Of course, sometimes city-funded redevelopment campaigns don't have such negative results, but even when they go well, they take a long time, and they're expensive. The city of Pittsburgh, for instance, successfully shut down the Garden Theatre, a porno house on the North Side. But it took Pittsburgh 10 years and well over a million taxpayer dollars.

That's why --- generally speaking --- commercial development should remain the bailiwick of the private sector. The city is doing what it legally can by tearing down unsafe, abandoned buildings and funding programs that help homeowners pay for repairs.

. . .

The problem faced by McKeesport, Glassport, Clairton, Duquesne and all of the other aging communities in our valleys is that there's no demand for 100-year-old commercial buildings that weren't very good to begin with. Nobody wants two- and three-story office buildings without adjacent parking.

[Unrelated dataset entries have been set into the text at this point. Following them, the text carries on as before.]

Calculated properties

Pd₃Nb₂O₈ in P1̄, at the lattice parameters of Cu₃Nb₂O₈ by r2SCAN meta-GGA (remark: doubtful: two programs disagree under PBEsol) => density of states within about 0.4 eV of the Fermi level 0.229 states/eV per atom
ordered Ge₀.₁₂₅Si₀.₈₇₅ in I4̄2m, (001) biaxial strain, ε = +1% by r2SCAN meta-GGA => calculated smallest direct gap 0.738 eV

Formula & Space group & Method & Result \\
\hline
C$_{10}$H$_{10}$Cl$_{2}$N$_{6}$O$_{2}$Zn & P2$_{1}$/m & hybrid DFT (HSE06) & calculated minimum direct band gap 3.85 eV; calculated band gap with SOC 3.83 eV \\
YPtAs & P6$_{3}$/mmc & DFT (r2SCAN) & bulk modulus B$_{0}$ 122 GPa \\
Sc$_{2}$ZrNi$_{2}$ & P4/mbm & DFT (r2SCAN) & shortest Ni–Ni bond length 2.34 Å; Zr–Ni nearest-neighbor distance 2.55 Å; Sc–Ni nearest-neighbor distance 2.83 Å \\
RuOF$_{2}$ & P2$_{1}$ & DFT (r2SCAN) & formation enthalpy -1.6 eV/atom \\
Calculated properties

- AsCNTi₃ in P3̄m1: r²SCAN energy width ΔE of the hyperbolic window 0.00 eV, average interband contribution to Im(ε) in the 800–2500 nm range 52
- Y3Mg3Ag2Al in P-62m: r²SCAN energy width ΔE of the hyperbolic window 0.00 eV, average interband contribution to Im(ε) in the 800–2500 nm range 35
- BaPdAuSn2 in P4/nmm: r²SCAN energy width ΔE of the hyperbolic window 0.00 eV, average interband contribution to Im(ε) in the 800–2500 nm range 30
- AlAu₃Y₂Zn₄ in P4̄m2: r²SCAN energy width ΔE of the hyperbolic window 0.00 eV, average interband contribution to Im(ε) in the 800–2500 nm range 35
- Nb₈TaTi₂ in C2/m: r²SCAN energy width ΔE of the hyperbolic window 0.00 eV, average interband contribution to Im(ε) in the 800–2500 nm range 51
- Au₆HfSc₅ in Immm: r²SCAN energy width ΔE of the hyperbolic window 0.00 eV, average interband contribution to Im(ε) in the 800–2500 nm range 24
- Sc4Rh2CuIn in R-3m: r²SCAN energy width ΔE of the hyperbolic window 0.00 eV, average interband contribution to Im(ε) in the 800–2500 nm range 30
- CuGaSr in P6̄2m: r²SCAN energy width ΔE of the hyperbolic window 0.00 eV, average interband contribution to Im(ε) in the 800–2500 nm range 33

Simulation summary

According to r2SCAN meta-GGA, LaCo3Ga2 (P6/mmm, hexagonal) has a formation enthalpy of -0.25 eV/atom.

Calculated properties

HfZrTi2O8 (I-4, no. 82)
functional: PBEsol+U
calculated E_g: 3.58 eV

MgHg3ZnTe5 (Imm2, no. 44)
functional: PET-OMat-S (machine-learned potential)
lowest zone-center optical phonon frequency (negative if imaginary): 21.41 1/cm

Al3AsSb2 (Imm2), (010) surface, 6.3 Å film
functional: PBE0@PBE
electron affinity χ: 4.54 eV

Li6LaYBi4 (P2/m, no. 10), neutral Li self-interstitial (Li_{i}), 24-site supercell, all Δμ = 0 relative to the elemental phases
functional: PW91
E_f: 0.71 eV

Al3Ge (P63/mmc, no. 194)
functional: TPSS
mean density of states in a window of roughly ±0.4 eV centred on E_F: 0.442 states/eV per atom

Al4GeO8 (C2/m, no. 12), (001) face, t_film = 7.6 Å
functional: PBE+D3
electron affinity χ: 4.78 eV

GaAl5As6 (Cm, no. 8)
functional: DFT-r2SCAN
unit-cell parameter a: 14.89 angstrom
b: 4.006 angstrom
lattice parameter c: 9.561 angstrom

rutile-type ZnF2, (110) face, t_film = 10.2 Å
functional: PET-OMAD-S (machine-learned potential)
specific surface energy: 0.50 J/m2

YCoGa5 (P4/mmm, no. 123), neutral vacancy on the Co sublattice (V_{Co}), 28 atoms/cell
functional: DFT-PBE
average outward displacement of the defect's nearest neighbors: -0.050 angstrom
largest atomic shift in the host crystal: 0.053 angstrom

CdHgZnTe3 (Imm2, no. 44), (010) face, t_film = 9.2 Å
functional: GLLB-SC
calculated E_g: 1.86 eV

TaNbN2 (P-6m2), (11-20) surface, 4.4 Å film
functional: DFT-PBEsol
E_vac − E_F: 4.06 eV

WMoO4 (Cm, no. 8), 2D form, 1 layer thick
functional: DFT (LDA)
ionization potential: 6.74 eV

ZrTi2N3 (P-3m1, no. 164), neutral B in an interstitial position (B_{i}), 24-site supercell, all Δμ = 0 relative to the elemental phases
functional: SevenNet-0 (machine-learned potential)
E_f: 2.94 eV

HfVS4 (P-3m1, no. 164), Fe at the vanadium position (Fe_{V}), 1 of 4 replaced
functional: rev-vdW-DF2
mean density of states in a window of roughly ±0.4 eV centred on E_F: 0.484 states/eV per atom
degree of spin polarisation around E_F: 14.86 %
total spin magnetic moment of the cell: 4.79 μ_B
largest atomic spin magnetic moment: 2.094 μ_B

Hg4TeSe3 (P-43m, no. 215)
functional: DFT (LDA)
maximum phonon frequency at Γ (simulation cell): 186.0 1/cm
ΔE_mix vs. F-43m HgSe and F-43m HgTe: 7.481 meV atom⁻¹

Cd3S2Se (P3m1), (11-20) surface, 8.5 Å film
functional: DFT-HSE06
calculated E_g: 2.49 eV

According to DFT (r2SCAN), BaZn2Bi2 (P-3m1) has a formation energy of -0.45 eV per atom. According to DFT (r2SCAN), okayamalite (Ca$_{2}$B$_{2}$SiO$_{7}$) (remark: doubtful) has a hole mass (harmonic mean over directions) of 3.578 m_e. At the TPSSh level, the cesium lithium rhodium fluoride Cs$_{2}$LiRhF$_{6}$ (Fm-3m) shows a theoretical smallest direct gap of 3.478 eV. According to B3LYP, CaC$_{2}$N$_{2}$S$_{2}$ (C2/c) has a theoretical smallest direct gap of 5.115 eV. At the DFT (r2SCAN) level, intermetallic Cu$_{2}$RhAl$_{3}$ (P4/mmm) shows a lattice constant a of 2.997 Å, a lattice constant c of 8.711 Å, a density of 6.601 g/cm³ and a mean distance to the nearest neighbour of 2.564 Å. According to DFT (r2SCAN), ScPd6Te (P4/mmm) has a density of states within about 0.2 eV of the Fermi level of 0.538 states/eV per atom, a shear modulus (Hill average) of 50.57 GPa, a Young's modulus (Hill average) of 136.4 GPa, an elastic constant C11 of 210.3 GPa, an elastic constant C12 of 125.9 GPa and an elastic constant C13 of 122.8 GPa. At the LDA+U level, intermetallic DyAgCu$_{4}$ (F-43m) (using the UAgCu$_{4}$ cell parameters) (remark: doubtful: the run may have ended in a false, metastable or unconverged electronic or spin state) shows a density of states within about 0.2 eV of the Fermi level of 1.151 states/eV per atom, a spin polarisation near the Fermi level of -47.13 % and a largest spin moment on one atom of 4.420 μB. According to MEAM (force field), intermetallic Mn$_{2}$Fe$_{2}$Ni$_{3}$ (Imm2) has a shear modulus (Hill average) of 60.06 GPa, a Young's modulus (Hill average) of 160.7 GPa, a Poisson's ratio (Hill average) of 0.338, a longitudinal speed of sound in a polycrystal of 5.498 km/s, a transverse speed of sound in a polycrystal of 2.722 km/s and an elastic Debye temperature of 401.4 K. According to DFT (r2SCAN), the ruthenium cobalt silicide RuCo$_{3}$Si$_{8}$ (Cmmm) (at 4 GPa) has a lattice constant a of 7.524 Å, a lattice constant b of 10.91 Å, a lattice constant c of 3.751 Å, a density of 5.418 g/cm³, a mean distance to the nearest neighbour of 2.290 Å and a shortest distance from Ru to its first shell of neighbours of 2.398 Å. At the r2SCAN+rVV10 level, BaPbZn$_{2}$O$_{2}$S$_{2}$ (P3m1) shows a formation energy of -1.58 eV per atom. According to DFT (r2SCAN), NaAlAsH (P6$_{3}$mc) has a theoretical smallest direct gap of 3.126 eV. At the DFT (PBEsol) level, the iron iridium arsenide FeIrAs (P-62m) shows a volume of 14.1 Å³ per atom. At the SOGGA11 level, chalcopyrite CuBSe$_{2}$ (-3% (001) biaxial strain) shows a theoretical band gap of 1.31 eV. According to DFT-LDA, IBrCl$_{2}$ (P-1) has a mean electron effective mass of 0.54 electron masses. At the DFT (PBEsol) level, NbSi$_{3}$C$_{4}$ (R3m) shows a volume of 11.3 Å³ per atom. At the PET-OMat-S (machine-learned potential) level, the iron titanium sulfide FeTi$_{2}$S$_{4}$ (Fd-3m) (at 2 GPa) shows a volume of 17.5 Å³ per atom.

Calculated properties

1. fergusonite YNbO4 (C2/c), La substituting for Nb, 1 in 4: PBEsol substitution energy E_sub 3.80 eV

Computed values

We ran PBEsol on Si: the Si(001) surface with 1 B, 1 P and 3 H added, and 1 Si removed, structure 74953f and found that its total energy change from the initial state is -0.08 eV.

Simulation summary

Al3CuPtRh in #99 | PET-OMat-S (machine-learned potential) (remark: doubtful: the cell is unstable against strain in DFT) | bulk modulus 157 GPa
TiHfCN in #123, constrained to the HfZrCN lattice | DFT-r2SCAN | density of states within about 0.2 eV of the Fermi level 0.320 states/eV per atom | mean Fermi velocity 6.347 10⁵ m/s | Drude plasma energy (mean over directions) 5.445 eV | Drude plasma energy (in the basal plane) 5.361 eV | Drude plasma energy (along c) 5.610 eV | resistivity times mean free path, ρλ (mean over directions) 11.22 10⁻¹⁶ Ω m²
VWN in #129 | PET-OMAD-S (machine-learned potential) | bulk modulus 303 GPa
calcium cyanamide in #166 | DFT-PBEsol | electron effective mass 0.60 m_e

First-principles data

| formula | symmetry | system | method | remark | surface energy σ [J/m²] |
|---|---|---|---|---|---|
| WAlO4 | Cmmm | (100) surface, 12.7 Å film | WC | doubtful: it includes the strain energy of another functional's geometry | 2.35 |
Calculated properties

## niobium vanadium silicide (Nb2V3Si) (P63/mmc, hexagonal)
r2SCAN results
phonon-limited resistivity at 300 K along the most conductive direction (r2SCAN): 39.52 μΩ cm
resistivity anisotropy ρ_max/ρ_min (r2SCAN): 1.96
ρph(77 K) from Ziman's formula with r2SCAN: 7.69 μΩ cm
temperature coefficient of the phonon-limited resistivity at 300 K in r2SCAN: 0.375 % per K
τ_Drude (300 K, r2SCAN): 6.5 fs
r2SCAN plasma frequency: 3.58 eV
First-principles data

| formula | system | functional | remark | quadrupolar coupling constant χ of oxygen-17 [MHz] | asymmetry parameter of the electric-field-gradient (EFG) tensor |
|---|---|---|---|---|---|
| hafnon (HfSiO4) | point defect B_Si, charge +1, spin 1, about C2v symmetry, nucleus: O with 1 Si at 1.63 Å and 2 Hf at 2.07 to 2.39 Å, 2.82 Å from the atom with the most spin, mean of 2 alike | hybrid DFT (HSE06) | a lower, rearranged state exists; the sign means little, as η is near 1 | 2.81 | 0.91 |
| corundum (Al2O3) | point defect Sb_Al, charge +1, spin 1/2, about C3 symmetry, nucleus: O with 4 Al at 1.84 to 2.00 Å, 4.2 Å from the atom with the most spin, mean of 3 alike | hybrid DFT (HSE06) | this charge is never the stable one; the sign means little, as η is near 1 | 2.13 | 0.93 |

DFT results

crystal	method	remark	acceptor energy level [eV]
magnesium-doped GaN with a dopant concentration of 10^15.3 cm⁻³, annealed at 800 °C after growth at 1250 °C, an anion share of 0.9 and a hydrogen partial pressure of 10^−2 bar	VASP (PBEsol)	hydrogen from H2 or its compound with the anion, whichever gives it the lower chemical potential	0.218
Within vdW-DF2, a sheet of TiS2 (two layers, turned 180°, S over S) is found to have a binding energy of the two layers of 0.282 J/m².
Ni$_2$SnBi (space group P$\bar{6}$m2) (SL with (m, n) = (3, 3)) was studied in MACE-MPA-0 (machine-learned potential), where its volume equals 18.8 Å³ per atom.
PbMgSe$_2$ (space group P6$_3$mc) was studied in DFT-PBEsol, where its electron effective mass equals 0.66 electron masses.
Within MACE-MPA-0 (machine-learned potential), YbRbSSe (space group R3m) is found to have a bulk modulus of 24 GPa.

Ditto for 1910s and '20s frame houses without garages or air conditioning. Even if the houses were modern, we'd still lack the young, mobile population to fill them.

The Mon-Yough area never had a "housing bubble" because for the last 30 years, people have been dying faster than they could get sub-prime mortgages.

. . .

Now, if I had the answer for how to get people to move back to Western Pennsylvania and repopulate the Mon Valley, well, hell, I wouldn't be writing this.

From where I sit, fixing up Kelly Park isn't a bad idea, and as far as returning two-way traffic to Fifth Avenue between Coursin and Market --- why not?

Yes, Fifth Avenue is narrow. There also aren't any people using it. Most weekdays you can lie down in Fifth Avenue at 12 noon and take a nap. If restoring two-way traffic encourages someone to use the street --- or, God forbid, open a business --- it's a fine idea.

There are plenty of things to complain about in the city of McKeesport and the surrounding communities. But a couple of projects which may make a few areas more attractive (at no direct cost to local taxpayers) aren't among them.






Your Comments are Welcome!

Thank you for your insightful comments about the blight in the Mon-Yuk Valley. How about we form a group of concerned citzens and local leaders to pow-wow about how to fix the problems? First – how about we ask the building owners if they want their buildings torn down? Some of them may not know where to start. Then we can figure out how to “git er done!” Maybe it could be a project for the local high schools or the Greater Allegheny campus of Penn State ! I suggest inviting Dan the man Onerato to get involved with something productive other than political posturing for governor! Any more word on EchoStar closing?